Wow, okay, it might be a good match for your nephew. The book is the opposite situation, a white kid adopted by a Mexican-American family, but the bio father was a bad piece of business and the character in the book is having a lot of anxiety about whether he is predisposed to being violent. But overall, it is a very hopeful and affirming kind of a story.
I’m about a hundred pages into Your Hate Mail Will Be Graded by John Scalzi, a collection of his snarky blog columns from 1998-2008. It’s funny but not uproariously so, and I wish it had an index.
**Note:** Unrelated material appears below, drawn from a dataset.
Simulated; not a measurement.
{"step": "Ru(tmm)(CO)* → Ru(CO)* + tmm*", "abbreviations": {"tmm": "trimethylenemethane, C4H6"}, "face": "RuAl(100)", "about": "Part of a network of reactions for the thermal atomic layer deposition of RuAl on itself. The slab was cut from the crystal at rev-vdW-DF2's lattice (a = 2.993 Å), and is 8.8 Å thick, with its lowest 57% of atoms held and Al outermost. In rev-vdW-DF2 it had the lowest surface energy of 8 endings of 5 low-index faces that aren't polar, each in its smallest cell, at chemical potentials midway between those of the film's equilibria with its two neighbouring solids. In rev-vdW-DF2's tests of this slab with Cl, CO and an adatom, a finer k-mesh than the energies' moved an energy of adsorption by up to 0.02 eV (0.9%), a wider cell (where the site was the same) by 0.02 eV (0.9%), and more held layers by 0.02 eV (1.2%), where the percentages are of those energies' mean size.", "method": "Plane-wave PAW DFT in our DFT code. rev-vdW-DF2 made the structures and vibrations, from starts that learned potentials proposed, and r²SCAN+rVV10, optB88-vdW and RPBE are single points on those structures. optB88-vdW is close kin to rev-vdW-DF2, so their agreement shows little, and RPBE has no dispersion, so it binds large fragments too weakly. A star marks what is adsorbed. Each fragment is alone in its cell on a clean face, where a film that grows is crowded and rough. Energies are electronic, with no zero-point energy unless they say so. The slab is Al48Ru36, with its lowest 48 atoms held, in a cell of 1.07 nm² by 27.5 Å, with a dipole correction. Its k-mesh is 2×2 shifted for structures and 3×3 for energies, which are extrapolated from a Gaussian smearing of 0.2 eV. Each energy had a search for lower electronic states. rev-vdW-DF2's also tested for a magnet, and the other methods have spin only where it found one. Reactants and products are each at their lowest found, and apart, from runs that aren't among those timed here. Atoms count as bonded within 1.22 times the sum of their covalent radii plus 0.1 Å, and hollows of different stacking aren't told apart.", "search": "The learned potential PET-MAD began 32 scans, and refined the lowest, which it also tried at 24 other places. Another learned potential climbed from 32 copies of the lowest tops. DFT tried 2 of the lowest paths, and a lower one may exist. Moves between sites and conformers are taken to be faster than the step. One calculator jumped between all these structures, which is the likely cause of any warning on its trajectory's energy.", "known_errors": ["Against 15 barriers of small molecules on Ru, Rh, Ir and NiAl, derived from measurements (three are those of functionals that match molecular beams, one of them RPBE), the mean absolute error was 0.41 eV (46% of the mean size) in rev-vdW-DF2, 0.50 (55%) in r²SCAN+rVV10, 0.35 (39%) in optB88-vdW and 0.16 (18%) in RPBE. On average rev-vdW-DF2 put the 7 from the gas 0.56 eV (77%) too low, the 5 splittings on the surface 0.29 eV (31%) too low and the 3 recombinations 0.28 eV (22%) too high. In rev-vdW-DF2, 29 differences between them of over 0.2 eV (0.87 on average) were 58% off, and 86% had the right sign. So rev-vdW-DF2 missed our pass mark (0.2 eV and 25%, with differences under 50% off and 85% right in sign). RPBE met it. Trends between faces are barely tested. No measured case had a halogen, a precursor or a large ligand, or was on Mo or a silicide.", "In all 26 whole reactions that were checked against tabulated enthalpies (of metal halides, carbonyls and RuO₄), all four methods put the way from the gaseous precursor to the film too far uphill, by a mean 1.6 to 1.9 eV a molecule (47% to 57% of the mean size). Their spread doesn't show this error, and how it's shared among the steps is unknown.", "A random 162 steps were searched again on PET-MAD alone, about three times as hard and from another seed. In rev-vdW-DF2 its top was over 0.1 eV lower (about 14% of a typical barrier) in 24, and that much higher in 11. Only 10 of the lower ones were converged saddles that lead to the products, and those were at most 0.5 eV lower.", "As a test of the program alone, VASP made r²SCAN+rVV10 single points on the same structures for 83 steps of smaller fragments without spin. Its barriers differed from our DFT code's by a mean 0.003 eV (0.5% of their mean size), and by at most 0.01."], "outcome": "The top is a saddle that was converged on DFT's forces, with a negative curvature along its mode. DFT relaxations from its two sides gave the structures before and after it. It's the highest point of a path of several stages, not all of which DFT followed. The Ru–C distance is already 2.60 Å in the minimum before this saddle, which is past what counts as a bond. ", "top_above_the_reactants_eV": {"rev-vdW-DF2": 0.97, "r²SCAN+rVV10": 1.18, "optB88-vdW": 0.77, "RPBE": 1.02, "range": "0.41 eV, 42% of their mean size (0.41 eV without RPBE)"}, "reaction_energy_eV": {"rev-vdW-DF2": 0.08, "r²SCAN+rVV10": 0.49, "optB88-vdW": -0.12, "RPBE": -0.15, "range": "0.64 eV, 305% of their mean size (0.61 eV without RPBE)", "signs": "differ"}, "rates": {"about": "By transition-state theory, at kT/h over the highest in free energy of the top and the two sides, with no tunnelling, diffusion or count of equivalent paths. Where two fragments meet, a constant is per site, and is to be multiplied by both coverages. The adsorbate's atoms vibrate harmonically on a rigid slab, with imaginary modes and those under 50 cm⁻¹ raised to that, which understates the entropy of what is loosely bound.", "°C": [200, 300, 400], "forward": {"rev-vdW-DF2_zero_point_change_to_the_top_eV": -0.04, "rev-vdW-DF2_prefactor_over_the_top_at_300_°C_per_s": "7.7e+11", "log10_rate_constant_per_s": {"rev-vdW-DF2": [2.0, 3.7, 4.9], "r²SCAN+rVV10": [-0.2, 1.9, 3.4], "optB88-vdW": [4.1, 5.5, 6.4], "RPBE": [1.4, 3.2, 4.5], "range": [4.3, 3.6, 3.0], "range_without_RPBE": [4.3, 3.6, 3.0]}}, "backward": {"rev-vdW-DF2_zero_point_change_to_the_top_eV": -0.01, "rev-vdW-DF2_prefactor_over_the_top_at_300_°C_per_s": "4.1e+11", "log10_rate_constant_per_s": {"rev-vdW-DF2": [2.3, 3.9, 5.1], "r²SCAN+rVV10": [4.5, 5.7, 6.6], "optB88-vdW": [2.3, 3.9, 5.1], "RPBE": [-0.7, 1.4, 2.9], "range": [5.2, 4.3, 3.7], "range_without_RPBE": [2.2, 1.8, 1.5]}}}, "in_rev-vdW-DF2": {"apart": {"Ru(tmm)(CO)*": "Ru to 4 Al and 1 Ru; C to 1 Al (×2)", "Ru(CO)*": "Ru to 4 Al and 1 Ru", "tmm*": "C to 1 Al (×3)"}, "along_the_path": {"before": {"eV_against_the_top_on_the_structures_mesh": -0.39, "parting_Ru1–C2_Å": 2.6, "bonded": "Ru to 3 Al and 1 Ru; C to 1 Al (×3); O to 1 Al"}, "top": {"eV_against_the_top_on_the_structures_mesh": 0.0, "parting_Ru1–C2_Å": 4.03, "bonded": "Ru to 3 Al and 1 Ru; C to 1 Al (×4); O to 1 Al"}, "after": {"eV_against_the_top_on_the_structures_mesh": -0.91, "parting_Ru1–C2_Å": 4.83, "bonded": "Ru to 4 Al and 1 Ru; C to 1 Al (×3)"}}, "at_the_top": {"bonds_to_the_slab_Å": {"Ru1–Al(s)": [2.38, 2.44, 3.09], "Ru1–Ru(s)": [3.09], "C2–Al(s)": [2.13], "C6–Al(s)": [2.16], "C9–Al(s)": [2.15], "C12–Al(s)": [2.43], "O13–Al(s)": [2.01]}, "own_bonds_Å": {"C2–C5": 1.43, "C5–C6": 1.45, "C5–C9": 1.46, "Ru1–C12": 1.79, "C12–O13": 1.23}, "bader_charge_e": -3.16, "bader_charges_e": {"Ru1": -0.84, "C2": -0.49, "C5": -0.01, "C6": -0.52, "C9": -0.53, "C12": 0.53, "O13": -1.31}, "work_function_eV": {"clean": 3.36, "with_it": 4.06}, "d_band_centre_of_the_bonded_atoms_when_clean_eV": -1.24, "largest_move_of_a_slab_atom_Å": 0.27, "wavenumbers_cm-1": "39i 97 125 128 143 145 159 235 303 338 345 345 422 443 457 597 598 638 679 726 807 832 875 974 987 1020 1033 1293 1318 1418 1427 1444 1566 2950 2959 2967 3012 3023 3046", "structure_Å": "Ru1 0.00 0.00 1.68; C2 3.29 2.25 2.28; H3 4.28 1.93 2.61; H4 2.49 1.56 2.59; C5 3.00 3.64 2.36; C6 4.11 4.57 2.27; H7 3.87 5.60 2.56; H8 5.01 4.22 2.80; C9 1.61 4.07 2.27; H10 0.93 3.40 2.83; H11 1.44 5.11 2.56; C12 -0.12 -1.69 2.25; O13 -0.13 -2.92 2.11; Ru(s) -0.40 -0.71 -1.31; Al(s) -2.41 -1.08 0.08; Al(s) -1.01 1.44 -0.01; Al(s) 1.73 -0.42 0.11; Al(s) 3.29 2.12 0.16; Al(s) 4.81 4.68 0.23; Al(s) 0.92 3.87 0.24; Al(s) -0.03 -2.82 0.10"}}, "run_times": ["a search for a fragment's poses with the learned potential PET-MAD (97 atoms): 719 s on 16 vCPUs (AMD EPYC).", "a search for a step's saddles with the learned potential PET-MAD (97 atoms): 2,310 s on 16 vCPUs (AMD EPYC).", "rev-vdW-DF2 search for a saddle and its ends in our DFT code, with the learned potential PET-MAD choosing the steps, 2 runs (97 atoms): 327 to 1,740 s each on 16 vCPUs (AMD EPYC).", "rev-vdW-DF2 relaxation of a slab in our DFT code (84 atoms): 28 s on 16 vCPUs (AMD EPYC).", "rev-vdW-DF2 single point on a slab in our DFT code, with a search for lower electronic states, 3 runs (84 to 97 atoms): 16 to 337 s each on 16 vCPUs (AMD EPYC).", "r²SCAN+rVV10 single point on a slab in our DFT code, with a search for lower electronic states, 2 runs (84 to 97 atoms): 105 to 159 s each on 16 vCPUs (AMD EPYC).", "optB88-vdW single point on a slab in our DFT code, with a search for lower electronic states, 2 runs (84 to 97 atoms): 30 to 68 s each on 16 vCPUs (AMD EPYC, Intel Xeon).", "RPBE single point on a slab in our DFT code, with a search for lower electronic states, 2 runs (84 to 97 atoms): 25 to 46 s each on 16 vCPUs (AMD EPYC).", "searches for saddles and their ends with a learned potential, and not DFT (97 atoms): 9 s on one shared H100.", "rev-vdW-DF2 force constants of an adsorbate by finite differences in our DFT code, 3 runs (97 atoms): 417 to 565 s each on 16 vCPUs (AMD EPYC)."]}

Sally Bedell Smith’s Grace and Power, about life in the Kennedy White House, is a pretty interesting mix of history, policy and gossip, but mostly the latter. Not a political-science tome by any means.
I’ve also begun an audiobook of Elmore Leonard’s 1956 Western Escape from Five Shadows, about a wrongfully-convicted man stuck in a brutal Arizona work camp and the young woman who falls in love with him. So far, so good.
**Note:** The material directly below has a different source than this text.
"H 0.148 2.341 -4.284", "H 3.201 3.930 -0.701", "H -0.484 3.803 2.527", "H -3.570 2.259 -1.086", "H 2.213 -0.139 1.831", "H -1.629 -0.330 2.585", "H -2.064 -0.212 1.105", "H -0.930 -2.700 0.138", "H 1.348 -2.994 2.970", "H 1.167 -4.469 2.530", "H 1.191 -1.392 -0.197", "H -1.562 -2.077 1.499", "H -0.300 -3.178 1.564", "H 1.876 -3.065 0.658", "H 1.937 -3.190 -0.893"], "saddle 5": ["O 0.101 1.897 -0.079", "Si 0.091 0.286 -0.399", "O -0.008 -0.790 0.845", "Si -0.953 -2.081 1.181", "O -0.270 -3.415 0.517", "Si 0.201 -3.948 -0.953", "O -1.098 -3.939 -1.963", "Si -1.660 -2.785 -2.994", "O -2.737 -1.851 -2.198", "Si -2.716 -0.877 -0.875", "O -2.399 -1.814 0.447", "O -1.484 0.169 -0.996", "O -0.352 -1.873 -3.394", "Si 1.062 -1.583 -2.601", "O 1.266 -2.871 -1.593", "O 0.932 -0.235 -1.707", "F 2.073 0.503 0.389", "O 1.967 2.996 3.367", "O 1.801 3.468 0.828", "O 2.293 0.405 2.723", "O -2.036 3.364 -0.482", "H -0.749 2.406 -0.258", "H -1.106 -2.276 2.618", "H 0.782 -5.280 -0.835", "H -2.286 -3.376 -4.171", "H -4.015 -0.222 -0.752", "H 2.171 -1.455 -3.541", "H 2.720 3.416 3.818", "H 1.180 3.240 3.884", "H 1.480 4.371 0.648", "H 1.587 -0.150 3.096", "H 1.856 3.348 1.839", "H 1.100 2.777 0.437", "H 2.150 1.327 3.072", "H 2.167 0.442 1.525", "H -2.818 3.014 -0.025", "H -2.293 3.391 -1.418"], "intermediate 3": ["O 1.061 -1.896 -1.536", "Si 1.989 -0.481 -0.510", "O 0.855 -0.765 0.662", "Si 0.229 0.054 1.924", "O -1.044 0.943 1.364", "Si -1.248 2.162 0.285", "O -0.256 3.405 0.676", "Si 1.249 3.835 0.157", "O 2.355 3.173 1.155", "Si 2.707 1.641 1.641", "O 1.391 1.072 2.468", "O 2.889 0.684 0.353", "O 1.397 3.154 -1.333", "Si 0.689 1.840 -2.014", "O -0.744 1.636 -1.197", "O 1.566 0.499 -1.771", "F 3.249 -1.482 -0.661", "O -1.456 -0.975 -2.121", "O -2.212 -2.554 -0.215", "O -3.109 -1.114 1.700", "O 0.082 -3.754 0.212", "H 0.824 -2.670 -0.964", "H -0.249 -0.840 2.972", "H -2.651 2.557 0.264", "H 1.408 5.283 0.108", "H 3.883 1.689 2.506", "H 0.460 2.045 -3.439", "H -1.901 -1.039 -2.981", "H -1.976 -1.923 -0.977", "H -1.488 -0.033 -1.858", "H 0.192 -1.577 -1.886", "H -1.359 -3.030 0.045", "H -2.562 -1.986 0.571", "H -4.064 -0.959 1.621", "H -2.695 -0.232 1.648", "H 0.471 -3.654 1.097", "H 0.070 -4.709 0.035"], "saddle 6": ["O 0.727 -1.858 -1.518", "Si 0.176 -0.340 -1.175", "O 0.598 1.055 -1.965", "Si -0.215 2.472 -2.032", "O 0.753 3.635 -1.400", "Si 1.636 3.740 -0.028", "O 0.616 3.789 1.263", "Si 0.011 2.594 2.219", "O -1.428 2.106 1.612", "Si -1.851 1.327 0.234", "O -1.526 2.300 -1.049", "O -0.853 0.028 0.099", "O 1.075 1.346 2.092", "Si 2.206 0.959 0.968", "O 2.493 2.346 0.140", "O 1.647 -0.219 -0.041", "F -1.188 -0.589 -2.229", "O -0.607 -1.954 2.010", "O -1.606 -3.648 0.444", "O -2.976 -2.379 -1.247", "O 2.860 -2.311 0.078", "H 0.180 -2.356 -2.144", "H -0.616 2.857 -3.381", "H 2.500 4.913 -0.074", "H -0.152 3.038 3.598", "H -3.266 0.973 0.289", "H 3.424 0.451 1.595", "H -0.678 -1.127 1.484", "H -1.134 -1.804 2.811", "H -3.309 -2.959 -1.950", "H -2.184 -4.271 0.921", "H -1.213 -2.961 1.138", "H 2.298 -1.269 0.028", "H -2.397 -1.722 -1.695", "H -2.189 -3.134 -0.263", "H 2.401 -2.817 -0.623", "H 3.786 -2.211 -0.208"]}, "run_times": ["search by a learned potential (OrbMol-v2) plus a model of solvation (37 atoms): 964 s on 32 vCPUs (AMD EPYC).", "convergence of saddles, with the descents to their ends, by B3LYP-D4 in C-PCM water, in PySCF, 6 runs (37 atoms): 1,614 to 4,083 s each on 32 vCPUs (AMD EPYC).", "relaxation of the lowest candidates by B3LYP-D4 in C-PCM water, in PySCF, 6 runs (37 atoms): 71 to 1,532 s each on 32 vCPUs (AMD EPYC, Intel Xeon).", "vibrations by B3LYP-D4 in C-PCM water, in PySCF, 24 runs (22 to 37 atoms): 640 to 2,399 s each on 32 vCPUs (AMD EPYC, Intel Xeon).", "def2-TZVPD single points in PySCF, in four functionals in SMD water, and in ωB97M-V also in C-PCM and a vacuum, 12 runs (37 atoms): 1,022 to 1,770 s each on 16 vCPUs (AMD EPYC).", "search by a learned potential (OrbMol-v2) plus a model of solvation, 3 runs (15 to 24 atoms): 291 to 392 s each on 16 vCPUs (AMD EPYC, Intel Xeon).", "relaxation of the lowest candidates by B3LYP-D4 in C-PCM water, in PySCF, 2 runs (22 to 24 atoms): 322 to 444 s each on 16 vCPUs (AMD EPYC).", "relaxation of the lowest candidates by B3LYP-D4 in C-PCM water, in PySCF, 2 runs (2 to 15 atoms): 12 to 165 s each on 4 vCPUs (AMD EPYC, Intel Xeon).", "vibrations by B3LYP-D4 in C-PCM water, in PySCF, 2 runs (2 to 15 atoms): 7 to 311 s each on 4 vCPUs (AMD EPYC).", "search by a learned potential (OrbMol-v2) plus a model of solvation (2 atoms): 11 s on 4 vCPUs (AMD EPYC).", "def2-TZVPD single points in PySCF, in four functionals in SMD water, and in ωB97M-V also in C-PCM and a vacuum, 2 runs (22 to 24 atoms): 716 to 783 s each on 8 vCPUs (AMD EPYC).", "def2-TZVPD single points in PySCF, in four functionals in SMD water, and in ωB97M-V also in C-PCM and a vacuum, 2 runs (2 to 15 atoms): 11 to 170 s each on 4 vCPUs (AMD EPYC)."]}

Just finished The Evolution of Calpurnia Tate. Very good book. Another literary best friend for her would be Molly, from Castle Hangnail by Ursula Vernon. Molly’s also interested in botany.
I’ve started Rise of the Rocket Girls: The Women Who Propelled Us from Missiles to the Moon to Mars, by Nathalia Holt. It’s excellent. People who enjoyed Hidden Figures are likely to want to read this as well.